D-I schools did better, but need more representative search committees

Image: CroomAP file
Mississippi State's Sylvester Croom is one of five black coaches in Division I football.

INDIANAPOLIS - A leading group of black football coaches is pleased Division I schools are considering more minorities for coaching jobs, but it says improvement is too slow and applying civil rights laws might be a way to speed progress.

“I think we’ll have to put a magnifying glass on searches,” said Floyd Keith, executive director of the Black Coaches Association. “Change is not something that has been as quick as we’d like to see it.”

There are now only 11 minority head coaches among the more than 200 NCAA Division I-A and I-AA schools that are not historically black institutions.

The BCA, in a report card released Thursday, says universities must appoint more minority coaches and more diverse search committees. The group says evidence shows more diverse committees leads to more consideration of minority coaches.

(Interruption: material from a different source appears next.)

Simulation summary

We ran r²SCAN+rVV10 on a W5Si3(110) (I4/mcm)/TiO2(100) (P4_2/mnm) stack and found that its shortest distance across is 1.95 Å and its interface dipole is -0.804 eV.
When a ZrN(100) (Fm-3m)/BP(100) (F-43m) stack is calculated with r²SCAN+rVV10, the shortest distance across is 1.54 Å and the interface dipole is -2.57 eV.
When a HoRh(100) (Pm-3m)/CaO(100) (Fm-3m) stack, lattice match 2 is calculated with r²SCAN+rVV10, the shortest distance across is 2.25 Å and the interface dipole is 2.42 eV.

And if that means applying Title VII of the 1964 Civil Rights Act, which makes it illegal for employers to discriminate on the basis of race, so be it, Keith said during a conference call.

The third annual report card showed mixed results. While a record 12 of the 26 Division I-A and I-AA schools that hired head coaches received overall grades of A, a record six schools also received F’s, including five who received the failing marks for not reporting to the BCA on what steps they took to consider minority coaches. They included perennial Big Ten power Wisconsin and two other I-A schools, Rice and Boise State.

Among 414 coaching vacancies in Division I-A since 1982, only 21 blacks have been hired, a huge disparity given the number of minority athletes on the playing fields, the BCA said.

“The BCA wants the best candidate to be chosen irrespective of race,” Richard Lapchick, director of the Institute for Diversity and Ethics in Sport at the University of Central Florida, said in the report’s forward. “With only five African-American head coaches in the 2005 season, college football is emphatically the most segregated position in all of college sport.”

Three of the 12 schools that received overall A grades this year — Buffalo, Columbia and Southeast Missouri State — hired black coaches. Kansas State, which also hired a black coach, received a B.

The 12 A’s were nearly as many as the previous two years combined (13), and Buffalo and Southeast Missouri State each earned perfect scores — A’s in each of the five categories. Kansas State received a lower overall grade because it received an F for the composition of its search committee.

Schools received automatic F’s in categories they did not report on. In some cases, Keith said, the attitude among those schools was one of “Well, we’ll just take the F.”

“You still have people that are resistant to the process,” Keith said.

Four of the schools that responded to the BCA still received F’s for their choice of final candidates.

Among the schools that failed to report at all to the BCA, Wisconsin and Boise State promoted assistant coaches from within their staffs. Rice hired Todd Graham of Tulsa.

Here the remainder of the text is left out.